SQL>  explain plan for SELECT max(AGG_DATE) from (SELECT "A1"."AGG_DATE" FROM "WEB_APPS"."COUNTER_DAY_AGG" "A1" order by AGG_DATE desc );
Explained.
SQL>  select * from table(dbms_xplan.display());


PLAN_TABLE_OUTPUT
------------------------------------
Plan hash value: 4125776214
----------------------------------------------------------------------------------| Id  | Operation            | Name                       | Rows  | Bytes | Cost (%CPU)| Time     | Pstart| Pstop |
-------------------------------------------------------------------------------------------------------------------
|   0 | SELECT STATEMENT     |                            |     1 |     8 |    10M  (2)| 34:45:45 |       |       |
|   1 |  SORT AGGREGATE      |                            |     1 |     8 |            |          |       |       |
|   2 |   PARTITION RANGE ALL|                            |  5196M|    38G|    10M  (2)| 34:45:45 |     1 |  1149 |
|   3 |    TABLE ACCESS FULL |            COUNTER_DAY_AGG |  5196M|    38G|    10M  (2)| 34:45:45 |     1 |  1149 |
----------------------------------------------------------------------------------


Since this our daily job, the work around I put in is where clause. 
The plan looks better after that, Pstart is now KEY instead 1. In our case it will scan 7 daily partitions.
The stats give bogus running time estimate. The actual run time reduced from 20 minutes to 1 minute. 

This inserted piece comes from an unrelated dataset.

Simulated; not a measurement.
{"formula": "AgBiCo2F8", "space_group": "Cmmm", "property": "refractive index and optical absorption", "method": {"name": "r²SCAN+U by independent particles, moved to HSE06's gap, without excitons, local fields, phonons or spin–orbit coupling", "program": "dft", "known_error": "We have no test on magnets, and in our tests on 54 other crystals with direct gaps over 1.2 eV, it missed the refractive index measured below the gap by 3% on average."}, "notes": ["In a magnet one shift for all transitions is crude, and those within an ion's own shell, which colour many such crystals, are missing. If p, d or f levels of Bi form a band edge, spin–orbit coupling mixes them, which can brighten a weak or forbidden transition, though not one that parity forbids, and can shrink the spread between polarisations.", "Spin–orbit coupling, which is left out, narrows the band gap by an estimated 0.38 eV, and may move the onsets by as much.", "The onsets share the error of HSE06's gap. In our tests on 44 magnetic insulators of 3d metals, HSE06 missed the measured gap, mostly an edge of absorption, by 0.7 eV on average, and was usually too wide.", "The remaining notes are on the crystal's structure and ground state.", "In our tests on five chlorides and bromides, the gap in r²SCAN with a U was up to 1.5 eV too narrow. We have tested no fluoride, whose gap may be several eV too narrow.", "With spin–orbit coupling a gap in r²SCAN+U is usually too narrow, so it needn't be nearer the real one than the gap without.", "r²SCAN+U can choose the wrong magnetic order, or give one to a crystal that really has none."], "structure": {"cell": {"a": 7.213, "b": 7.367, "c": 6.58}, "sites": [["Ag", "2a", 0, 0, 0], ["Bi", "2d", 0, 0, 0.5], ["Co", "4l", 0, 0.5, 0.2427], ["F", "4g", 0.3249, 0, 0], ["F", "4h", 0.3184, 0, 0.5], ["F", "8n", 0, 0.2279, 0.2685]], "relaxed_in": "r²SCAN+U (U = 2.3 eV on Co)", "starting_structure": "a calculated one from the Alexandria database"}, "values": {"refractive_index_at_long_wavelengths": 1.66, "electronic_permittivity": 2.76, "refractive_index_at_589_nm": 1.69, "refractive_index_at_589_nm_by_polarisation": {"along a": 1.66, "along b": 1.69, "along c": 1.72}, "birefringence_at_long_wavelengths": 0.051, "birefringence_at_589_nm": 0.058, "abbe_number": 33, "onset_of_direct_absorption_at_1_per_μm_eV": 4.2, "onset_above_band_gap_eV": 0.27, "onset_of_direct_absorption_at_10_per_μm_eV": 5.71, "direct_absorption_at_589_nm_per_μm": 0, "efficiency_of_an_ideal_solar_cell_0.5_μm_thick_by_direct_absorption_percent": 0.0}, "ground_state": {"method": "r²SCAN+U", "program": "dft", "energy_above_hull_meV_per_atom": 89, "magnetic_order": "antiferromagnetic"}, "notes_on_the_results": {"notes": ["Every transition is moved up by 1.05 eV, which makes the least direct gap 4.04 eV, as in HSE06. The band gap in HSE06 is 3.93 eV, and without phonons nothing is absorbed between the two.", "The transition across r²SCAN+U's least direct gap is forbidden or nearly so: its Kane energy 2|p|²/m is under 0.01 eV. No transition at that point up to 3.0 eV higher has a mean Kane energy of 1 eV.", "Some polarisation reaches 1 per μm at 4.09 eV, and at 4.40 eV all of them do, a spread of 0.31 eV. By axis, it is first reached at 4.09 eV along a, 4.40 eV along b and 4.18 eV along c.", "Up to 11 eV, the mean ε₂, smoothed by 0.1 eV, has peaks of 2.1 at 8.1 eV and 2.6 at 9.5 eV."]}, "run_times": {"this_property": ["HSE06 single point with band energies (24 atoms, 36 k-points, bands at 6 k-points, spin-polarised): 1.9 min on 16 vCPUs (AMD EPYC).", "r²SCAN+U single point with independent-particle optics (24 atoms, 120 k-points, 60-point k-mesh for the optics, 218 bands, k·p interpolation between the k-points, spin-polarised): 93 s on 16 vCPUs (AMD EPYC).", "r²SCAN+U single point with independent-particle optics (24 atoms, 120 k-points, 1 k-point for the optics, 59 empty bands, spin-polarised): 39 s on 16 vCPUs (AMD EPYC).", "Together these used 65 vCPU-minutes."]}}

SQL>  explain plan for SELECT MAX("A1"."AGG_DATE") FROM "ODS_WEB_APPS"."COUNTER_DAY_AGG" "A1" where AGG_DATE > sysdate-7;
Explained.
SQL> select * from table(dbms_xplan.display());

PLAN_TABLE_OUTPUT
----------------------------------------------------------------------------------Plan hash value: 1669369268

----------------------------------------------------------------------------------| Id  | Operation                 | Name                       | Rows  | Bytes | Cost (%CPU)| Time     | Pstart| Pstop |
------------------------------------------------------------------------------------------------------------------------
|   0 | SELECT STATEMENT          |                            |     1 |     8 |    10M  (4)| 36:09:51 |       |       |
|   1 |  SORT AGGREGATE           |                            |     1 |     8 |            |          |       |       |
|   2 |   PARTITION RANGE ITERATOR|                            |  6919K|    52M|    10M  (4)| 36:09:51 |   KEY |  1149 |
|*  3 |    TABLE ACCESS FULL      |            COUNTER_DAY_AGG |  6919K|    52M|    10M  (4)| 36:09:51 |   KEY |  1149 |
----------------------------------------------------------------------------------

Of course there's one trade off of this work around. It will limit the script's ability to catch up failed or missed loading. The script use this query to find out max loading date and catch up load from that date. So if our loading didn't run for more than 7 days, the script won't be able to catchup. I guess that's something we can live with, it's not possible that we didn't notice our daily ETL job was not running for past 7 days  :) Even in worst case scenario that really happens, we can still deal with it individually.